Let’s evaluate the model’s accuracy using RMSE and compare it to the SARIMA results

sarima_rmse1 = mean_squared_error(test_series, sarima_predictions, squared=False)
sarima_rmse2 = mean_squared_error(test_series, sarima_predictions2, squared=False)
# Calculate RMSE for both models
print("The RMSE in prediction of ARIMA model1 is ", calculate_rmse(test_series, arima_predictions_lag2))
print("The RMSE in prediction of ARIMA model2 is ", calculate_rmse(test_series, arima_predictions_lag5))
print("The RMSE in prediction of ARIMA model3 is ", calculate_rmse(test_series, arima_predictions_lag10))
print("The RMSE in prediction of ARIMA model4 is ", calculate_rmse(test_series, arima_predictions_lag20))
print("RMSE for (10, 1, 10),(1, 1, 1, 15) model : ", sarima_rmse1 )
print("RMSE for (10, 1, 10),(2, 1, 5, 15) model : ", sarima_rmse2 )

The RMSE in prediction of ARIMA model1 is  52.03602602852389
The RMSE in prediction of ARIMA model2 is  67.32368981801054
The RMSE in prediction of ARIMA model3 is  55.49322640110209
The RMSE in prediction of ARIMA model4 is  57.47679848898671
RMSE for (10, 1, 10),(1, 1, 1, 15) model :  24.937851474704146
RMSE for (10, 1, 10),(2, 1, 5, 15) model :  21.77717866602613

SARIMA Model Results:

Observations :

The SARIMA model delivers more accurate forecasts by effectively capturing seasonal patterns in the data, which are missed by the non-seasonal ARIMA model.
In the SARIMA predictions, the (10, 1, 10),(1, 1, 1, 15) model shows it adapts quickly to the data’s regular cycles, suggesting its parameters are well-tuned for the seasonal trends occurring every 15 time units. THINK WHY?
The ARIMA model, despite testing various lags, fails to align with the cyclical nature of the data, leading to predictions that drift away from actual values over time.
SARIMA’s superior performance is due to its inclusion of seasonal differencing, which adjusts for repeating fluctuations and trends that are characteristic of the dataset.
By accounting for seasonality, the SARIMA model provides a more nuanced and precise prediction, making it more reliable for this particular time series than the traditional ARIMA model.

Summary

The “Introduction to Time Series: Part 2.2” focuses on SARIMA (Seasonal ARIMA) models as an extension of ARIMA for handling time series data with significant seasonal patterns. The limitations of ARIMA models are discussed, particularly their inefficiency in capturing the seasonality of noisy time series with long periods. The lab introduces SARIMA models, which incorporate both non-seasonal and seasonal factors in the model to effectively forecast time series with distinct cyclical patterns.

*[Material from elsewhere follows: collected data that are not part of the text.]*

Relaxed structures from a DFT study of gaseous ReO(OMe); name: methoxooxorhenium

They can include metastable forms and fragments. An ion may have rearranged or come apart. Learned potentials proposed many of the starting structures.

The neutral form of ReO(OMe) (1 C, 3 H, 2 O and 1 Re atoms, triplet), relaxed in ωB97X-D3(BJ):
7
pbc="F F F"
Re 0.861 1.495 1.071
O 1.653 1.425 2.55
C -0.525 -0.643 -0.745
O -0.023 0.575 -0.237
H 0.286 -1.369 -0.832
H -1.296 -1.029 -0.076
H -0.955 -0.455 -1.73

The cation of ReO(OMe) (1 C, 3 H, 2 O and 1 Re atoms, charge +1, quartet), relaxed in ωB97X-D3(BJ):
7
pbc="F F F"
Re -0.037 -0.092 2.037
O -1.433 -0.174 2.927
C 0.272 0.056 -1.081
O 0.533 0.002 0.341
H -0.805 0.056 -1.246
H 0.741 -0.821 -1.524
H 0.73 0.972 -1.453

The anion of ReO(OMe) (1 C, 3 H, 2 O and 1 Re atoms, charge -1, doublet), relaxed in ωB97X-D3(BJ):
7
pbc="F F F"
Re 1.222 1.086 1.254
O 2.346 1.862 2.278
C -0.736 -0.612 -0.731
O 0.04 0.158 0.11
H -1.663 -0.927 -0.23
H -1.012 -0.05 -1.634
H -0.196 -1.517 -1.046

The lab progresses by applying SARIMA models to a synthetic time series with a non-linear trend and a seasonal component of 90 days and fitting SARIMA models with different configurations. The results are compared using RMSE (Root Mean Square Error), demonstrating that SARIMA models provide more accurate predictions by effectively capturing the seasonal variations missed by ARIMA models. The tutorial emphasizes the importance of the seasonal components in SARIMA that adjust for recurring fluctuations, thus offering a more nuanced and precise prediction for seasonal time series data. This makes SARIMA a preferred model for scenarios where understanding and predicting seasonal patterns are crucial.